**DIRECTIONS FOR THIS TASK:**
Copy out, from the entries below, each line holding the string "tetragonal".

**THE DATA:**

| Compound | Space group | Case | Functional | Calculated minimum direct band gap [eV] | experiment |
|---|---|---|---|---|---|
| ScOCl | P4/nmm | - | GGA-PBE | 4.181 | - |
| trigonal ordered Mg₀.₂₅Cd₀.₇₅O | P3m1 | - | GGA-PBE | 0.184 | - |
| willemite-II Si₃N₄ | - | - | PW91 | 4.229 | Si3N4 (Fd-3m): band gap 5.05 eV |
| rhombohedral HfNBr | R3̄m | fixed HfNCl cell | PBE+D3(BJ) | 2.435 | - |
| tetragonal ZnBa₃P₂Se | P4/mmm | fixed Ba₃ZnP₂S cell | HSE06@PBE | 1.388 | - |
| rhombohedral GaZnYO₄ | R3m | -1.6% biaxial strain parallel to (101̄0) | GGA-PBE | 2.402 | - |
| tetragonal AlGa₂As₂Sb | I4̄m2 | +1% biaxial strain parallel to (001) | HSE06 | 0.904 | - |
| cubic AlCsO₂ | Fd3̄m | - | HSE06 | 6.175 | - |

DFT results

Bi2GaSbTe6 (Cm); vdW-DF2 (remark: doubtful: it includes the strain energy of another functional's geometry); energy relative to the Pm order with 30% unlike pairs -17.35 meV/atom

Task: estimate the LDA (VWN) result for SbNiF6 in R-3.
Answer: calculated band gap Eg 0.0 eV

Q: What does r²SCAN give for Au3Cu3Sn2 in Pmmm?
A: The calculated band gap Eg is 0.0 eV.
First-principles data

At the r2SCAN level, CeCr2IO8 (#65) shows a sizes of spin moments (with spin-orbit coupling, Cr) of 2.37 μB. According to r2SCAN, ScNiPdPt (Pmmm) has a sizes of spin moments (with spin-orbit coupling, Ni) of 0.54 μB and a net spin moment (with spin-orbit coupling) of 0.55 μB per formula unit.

--

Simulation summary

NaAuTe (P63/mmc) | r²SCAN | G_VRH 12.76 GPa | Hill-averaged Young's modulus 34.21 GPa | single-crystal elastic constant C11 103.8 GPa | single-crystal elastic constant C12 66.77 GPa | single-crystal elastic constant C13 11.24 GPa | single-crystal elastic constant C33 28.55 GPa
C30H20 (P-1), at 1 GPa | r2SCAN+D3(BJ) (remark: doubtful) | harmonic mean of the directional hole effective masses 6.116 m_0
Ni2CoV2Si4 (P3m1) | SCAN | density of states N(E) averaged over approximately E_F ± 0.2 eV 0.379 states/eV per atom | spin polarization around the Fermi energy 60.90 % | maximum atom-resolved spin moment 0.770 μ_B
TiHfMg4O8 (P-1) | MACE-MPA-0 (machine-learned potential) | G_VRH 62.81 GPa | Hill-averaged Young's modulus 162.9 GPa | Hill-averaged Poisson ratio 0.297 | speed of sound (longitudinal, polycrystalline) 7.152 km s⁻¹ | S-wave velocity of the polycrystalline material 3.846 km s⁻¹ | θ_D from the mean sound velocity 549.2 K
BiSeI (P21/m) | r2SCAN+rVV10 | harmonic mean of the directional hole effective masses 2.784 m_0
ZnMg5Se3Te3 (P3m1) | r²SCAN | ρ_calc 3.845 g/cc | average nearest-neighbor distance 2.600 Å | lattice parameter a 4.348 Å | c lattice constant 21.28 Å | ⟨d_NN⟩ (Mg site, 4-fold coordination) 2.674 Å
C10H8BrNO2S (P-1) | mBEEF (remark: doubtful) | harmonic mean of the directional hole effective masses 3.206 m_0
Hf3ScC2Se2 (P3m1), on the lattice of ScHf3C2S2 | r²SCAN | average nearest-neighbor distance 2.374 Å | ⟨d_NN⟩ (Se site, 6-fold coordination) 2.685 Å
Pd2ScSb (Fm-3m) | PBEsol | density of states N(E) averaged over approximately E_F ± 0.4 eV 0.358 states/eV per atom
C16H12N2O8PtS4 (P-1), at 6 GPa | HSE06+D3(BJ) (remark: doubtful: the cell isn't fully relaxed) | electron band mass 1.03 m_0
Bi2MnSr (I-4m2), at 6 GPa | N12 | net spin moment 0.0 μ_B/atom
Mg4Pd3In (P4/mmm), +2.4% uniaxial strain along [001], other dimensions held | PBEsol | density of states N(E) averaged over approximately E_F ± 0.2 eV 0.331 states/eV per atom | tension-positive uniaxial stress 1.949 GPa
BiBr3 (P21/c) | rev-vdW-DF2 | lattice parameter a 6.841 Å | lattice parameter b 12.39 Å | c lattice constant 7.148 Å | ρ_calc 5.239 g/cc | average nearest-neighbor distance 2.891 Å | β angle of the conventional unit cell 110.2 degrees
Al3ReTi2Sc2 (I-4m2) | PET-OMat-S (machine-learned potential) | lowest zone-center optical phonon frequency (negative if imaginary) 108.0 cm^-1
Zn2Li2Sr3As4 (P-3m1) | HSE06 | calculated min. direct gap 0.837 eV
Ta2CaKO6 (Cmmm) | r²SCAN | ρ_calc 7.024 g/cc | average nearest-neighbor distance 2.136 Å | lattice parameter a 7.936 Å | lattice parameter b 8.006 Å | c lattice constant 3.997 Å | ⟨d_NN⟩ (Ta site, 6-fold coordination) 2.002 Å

**YOUR SOLUTION:**
| tetragonal ZnBa₃P₂Se | P4/mmm | fixed Ba₃ZnP₂S cell | HSE06@PBE | 1.388 | - |
| tetragonal AlGa₂As₂Sb | I4̄m2 | +1% biaxial strain parallel to (001) | HSE06 | 0.904 | - |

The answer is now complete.